…despite what the Guardian says. Update: …as the Guardian now agrees.
[Update: 9 Oct 2013 13.01 pm: The headline and first paragraph of the article have now been changed following email correspondence between Fiona Harvey and me. Credit to Fiona and the Guardian for this response. The links now lead to the updated version which can be compared with the screenshot below. Further update: See also http://www.newssniffer.co.uk/articles/690315/diff/0/1 for a side-by-side comparison.]
Fiona Harvey’s article in the Guardian on 3 October 2013 Ocean acidification due to carbon emissions is at highest for 300m years misrepresents the scientific literature. This error has propagated across the Twittersphere.
(H/T Latimer Alder for the tweet that alerted me to this article)
Harvey wrote (my emphasis)
‘The oceans are more acidic now than they have been for at least 300m years, due to carbon dioxide emissions from burning fossil fuels, and a mass extinction of key species may already be almost inevitable as a result, leading marine scientists warned on Thursday.
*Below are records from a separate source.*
Q: What does the Boltzmann equation for a metal (r2SCAN, scaled by Ziman's formula, with PBEsol's spin-orbit correction) give for intermetallic CaGaSn in P6$_3$/mmc, no. 194?
A: The phonon-limited resistivity at 77 K by Ziman's formula is 8.48 μΩ cm.

Q: What does the Boltzmann equation for a metal (r2SCAN, scaled by Ziman's formula, with PBEsol's spin-orbit correction) give for TaNb$_5$C$_4$ (tantalum niobium carbide) in C2/m, no. 12?
A: The phonon-limited resistivity at 77 K by Ziman's formula is 3.71 μΩ cm.

Task: estimate the the Boltzmann equation for a metal (r2SCAN, scaled by Ziman's formula, with PBEsol's spin-orbit correction) result for β-Ta$_2$N.
Answer: phonon-limited resistivity at 77 K by Ziman's formula 5.38 μΩ cm

Q: What does the Boltzmann equation for a metal (r2SCAN, scaled by Ziman's formula, with PBEsol's spin-orbit correction) give for η-Hf$_3$N$_2$ (spin-orbit: if heavy)?
A: The phonon-limited resistivity at 77 K by Ziman's formula is 3.82 μΩ cm.

Task: estimate the the Boltzmann equation for a metal (r2SCAN, scaled by Ziman's formula, with PBEsol's spin-orbit correction) result for Hf2BN in Cmcm.
Answer: phonon-limited resistivity at 77 K by Ziman's formula 3.34 μΩ cm

Task: estimate the the Boltzmann equation for a metal (r2SCAN, scaled by Ziman's formula, with PBEsol's spin-orbit correction) result for HfAs (hafnium arsenide) in P2$_1$3, no. 198.
Answer: phonon-limited resistivity at 77 K by Ziman's formula 3.59 μΩ cm

Q: What does the Boltzmann equation for a metal (r2SCAN, scaled by Ziman's formula, with PBEsol's spin-orbit correction) give for Y4Mg3Sn in R-3m?
A: The phonon-limited resistivity at 77 K by Ziman's formula is 6.48 μΩ cm.

Q: What does the Boltzmann equation for a metal (r2SCAN, scaled by Ziman's formula, with PBEsol's spin-orbit correction) give for HfZr3N4 in Pm-3m (spin-orbit: if heavy)?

In the starkest warning yet of the threat to ocean health, the International Programme on the State of the Ocean (IPSO) said: “This [acidification] is unprecedented in the Earth’s known history. We are entering an unknown territory of marine ecosystem change, and exposing organisms to intolerable evolutionary pressure. The next mass extinction may have already begun.” It published its findings in the State of the Oceans report, collated every two years from global monitoring and other research studies.’